10 Questions for so-called Black Native Americans (i.e., those who deny that we are of African descent)

1. If our ancestors aren’t African, why do we primarily have West African haplotypes? https://www.ncbi.nlm.nih.gov/pmc/articles/PMC4048334/

2. Why do we eat African foods? How did these crops get to the Americas? https://learningenglish.voanews.com/a/how-enslaved-africans-influenced-american-diet/4816356.html

Why is our diet not identical to the Native American diet? Consider, for instance their relationship to corn in contrast to ours?

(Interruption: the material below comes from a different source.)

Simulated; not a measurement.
{"formula": "C12H18", "space_group": "R-3", "property": "Bader charges", "method": {"name": "r²SCAN+rVV10, with Bader's analysis of the density", "program": "our DFT code", "known_error": "In our tests on over 100 crystals, our DFT code's and VASP's mean charges of an element differed by 0.01 e in the median, and by about 0.3 e at most, in perchlorates, where our DFT code's match a calculation with all the electrons."}, "notes": ["A Bader charge is not an oxidation state: in a salt it's usually smaller, and in an alloy it also counts how the atoms share the space.", "Our own script averages the atoms' charges, and gives any maximum of the density on a bond between two like atoms of a non-metal or metalloid to those atoms.", "The remaining notes are on the crystal's structure and ground state.", "A measured crystal that otherwise matches it is reported with a distortion to a lower symmetry, which the calculated one lacks.", "In a crystal of molecules, the gap in r²SCAN+rVV10 was typically 35 to 45% narrower than by G₀W₀ in our tests."], "values": {"mean_charges_e": {"C": -0.03, "H": 0.02}, "mean_basin_volumes_Å3": {"C": 9.6, "H": 6.3}}, "structure": {"cell": {"a": 8.665, "c": 10.514}, "sites": [["C", "18f", 0.0483, 0.4664, 0.3242], ["C", "18f", 0.0645, 0.8803, 0.001], ["H", "18f", 0.0365, 0.7417, 0.3921], ["H", "18f", 0.0454, 0.2217, 0.7514], ["H", "18f", 0.0745, 0.858, 0.6059]], "relaxed_in": "r²SCAN+rVV10", "starting_structure": "a measured one, of the deuterated compound, from the Crystallography Open Database"}, "ground_state": {"method": "r²SCAN+rVV10", "program": "our DFT code", "energy_above_hull_meV_per_atom": 65, "magnetic_order": "none"}, "notes_on_the_results": {"notes": ["The remaining notes are on the crystal's structure and ground state.", "The crystal's relaxation began in space group P-1 with 30 atoms in the primitive cell, and ended within 0.03 Å of the higher symmetry of space group R-3."]}, "run_times": {"this_property": ["Our DFT code, r²SCAN+rVV10 single point with Bader charges (30 atoms, 180 k-points): 17 s on 16 vCPUs (Intel Xeon)."]}}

3. Why do we speak a language (AAVE or Ebonics) that has African syntax, rather than the syntax of Native American languages? https://www.academia.edu/17776766/Africanisms_in_Contemporary_English

4. What is this and how did it come to America? https://en.wikipedia.org/wiki/Banjo#/media/File:Bluegrass_banjo.png

5. The earliest Muslims in the US were Blacks. Where did they come from? How did they get here? They said that they were brought on slave ships. They actually told their stories. Were they mistaken or confused? https://nyupress.org/9781479847112/servants-of-allah/

6. Many Africans in the 18th and 19th Century used the term African in the organizations. Examples include the African Lodge, the African Methodist Episcopal Church, the First African Church. Many of those who lived during these times were taken directly from Africa or had forbears that were. Were they mistaken? Were they confused?

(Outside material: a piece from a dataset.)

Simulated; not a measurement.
{"formula": "MgF2", "space_group": "P4_2/mnm", "property": "the gap in a hybrid made for molecules, with unscreened exchange at long range", "method": {"name": "a long-range corrected hybrid, starting from the crystal as relaxed in r²SCAN", "program": "dft", "settings": {"hybrid": "LC-wPBE"}, "run_in": "LC-ωPBE", "as_run": ["The DFT code calculated the crystal as relaxed in r²SCAN, with no atom moved, in LC-ωPBE, which has no exact exchange at short range and 100% at long range, on PBE."], "in_general": "CAM-B3LYP (Yanai et al., 2004) and LC-ωPBE (Vydrov and Scuseria, 2006) lack a crystal's screening. Spin–orbit coupling and zero-point motion are left out. Allowing for those, in our tests CAM-B3LYP's gaps were 1 to 3 eV too wide in semiconductors and main-group oxides, and LC-ωPBE's 4 to 5, reaching 5 and 7 with partly filled d shells. CAM-B3LYP was within about 1 eV in alkali halides and alkaline-earth fluorides. The DFT code gives the levels and the moments. Our own scripts find the band edges, taking levels between the k-mesh's points from a like hybrid of shorter range."}, "notes": ["The DFT code calculated the crystal as relaxed in r²SCAN, with no atom moved, in LC-ωPBE, which has no exact exchange at short range and 100% at long range, on PBE."], "structure": {"cell": {"a": 4.622, "c": 3.047}, "sites": [["Mg", "2a", 0, 0, 0], ["F", "4f", 0.3029, 0.3029, 0]], "relaxed_in": "r²SCAN", "starting_structure": "a measured one from the Crystallography Open Database"}, "values": {"band_gap_by_LC-ωPBE_in_eV": 15.3}, "notes_on_the_results": {"notes": ["Band gap (LC-ωPBE): 15.30 eV, direct, at Γ. r²SCAN's own gap is 8.07 eV, and direct."]}, "run_times": {"this_calculation": ["LC-ωPBE single point (6 atoms, 108 k-points): 4 s on 16 vCPUs (Intel Xeon).", "The DFT code, double-range-separated hybrid single point with band energies (6 atoms, 108 k-points, bands at 3 k-points): 9 s on 16 vCPUs (Intel Xeon).", "Together these used 3.5 vCPU-minutes."]}}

7. Many African Americans gave their children African names. Why didn’t they give them Native American names? Were they confused about where they came from? https://www.encyclopedia.com/history/encyclopedias-almanacs-transcripts-and-maps/names-and-naming-african

8. Many Africans wrote narratives of the experience of enslavement. Where are the period narratives that affirm that we are, in fact, native to the US?

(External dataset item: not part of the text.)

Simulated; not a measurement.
{"formula": "K3Cr11S18", "space_group": "C2/m", "property": "a calculation that gave no result", "of": {"calculation": "the electrons' response", "settings": {"functional": "hse06"}}, "method": {"name": "the electrons' response in HSE06, for the crystal as relaxed in r²SCAN", "program": "dft"}, "notes": ["The remaining notes are on the crystal's structure and ground state.", "r²SCAN can choose the wrong magnetic order, or give one to a crystal that really has none."], "caution": "The crystal's structure or ground state is in some doubt; see the notes after the results.", "structure": {"cell": {"a": 21.28, "b": 3.508, "c": 16.439, "beta": 99.82}, "sites": [["K", "2a", 0, 0, 0], ["K", "4i", 0.3046, 0, 0.4074], ["Cr", "2d", 0, 0.5, 0.5], ["Cr", "4i", 0.0308, 0, 0.7527], ["Cr", "4i", 0.0899, 0, 0.3663], ["Cr", "4i", 0.2079, 0, 0.0713], ["Cr", "4i", 0.3328, 0, 0.1792], ["Cr", "4i", 0.3488, 0, 0.7761], ["S", "4i", 0.076, 0, 0.2178], ["S", "4i", 0.0787, 0, 0.5075], ["S", "4i", 0.1357, 0, 0.7266], ["S", "4i", 0.2064, 0, 0.9241], ["S", "4i", 0.2267, 0, 0.2183], ["S", "4i", 0.3327, 0, 0.6239], ["S", "4i", 0.3657, 0, 0.9259], ["S", "4i", 0.4379, 0, 0.1512], ["S", "4i", 0.4955, 0, 0.6469]], "relaxed_in": "r²SCAN", "starting_structure": "a calculated one from the Materials Project"}, "ground_state": {"method": "r²SCAN", "program": "dft", "energy_above_hull_meV_per_atom": 0, "magnetic_order": "antiferromagnetic"}, "notes_on_the_results": {"notes": ["It was stopped before it finished.", "The remaining notes are on the crystal's structure and ground state.", "Without a U, the gap in r²SCAN of a compound with moments on an open d shell can be several times too narrow."]}, "run_times": {"this_calculation": ["HSE06 single point (64 atoms, 8 k-points, spin-polarised): 4.7 min on 16 vCPUs (Intel Xeon).", "HSE06 DFPT permittivity and Born charges with their ground state, unfinished (64 atoms, 8 k-points, spin-polarised): 13 h on 32 vCPUs (Intel Xeon).", "Together these used 414 vCPU-hours."]}}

9. If we are native to the US, are Afro-Cubans, Afro-Brazilians, Jamaicans, Haitians, Afro-Columbians, etc.? If so, why does so much of their culture also derive from Africa? Such similarities defies coincidence do they not?

10. Why are our fighting traditions African-based? Why aren’t these methods of fighting found amongst Africans and not the indigenous population of the Americas? https://uscpress.com/Fighting-for-Honor

The reality is that our relationship with the indigenous population has been complicated. We have collaborated with them (i.e., in instances of insurrection), extirpated them (i.e., as in the legacy of the Buffalo Soldiers), and been exploited by them (i.e., as in slavery). However, we are not them. We are Africans.

To quote Edward Wilmot Blyden, “Your place has been assigned you in the universe as Africans, and there is no room for you as anything else.” The embrace of such a sublime reality as our inherent Africanness is the very foundation to our regeneration as a people.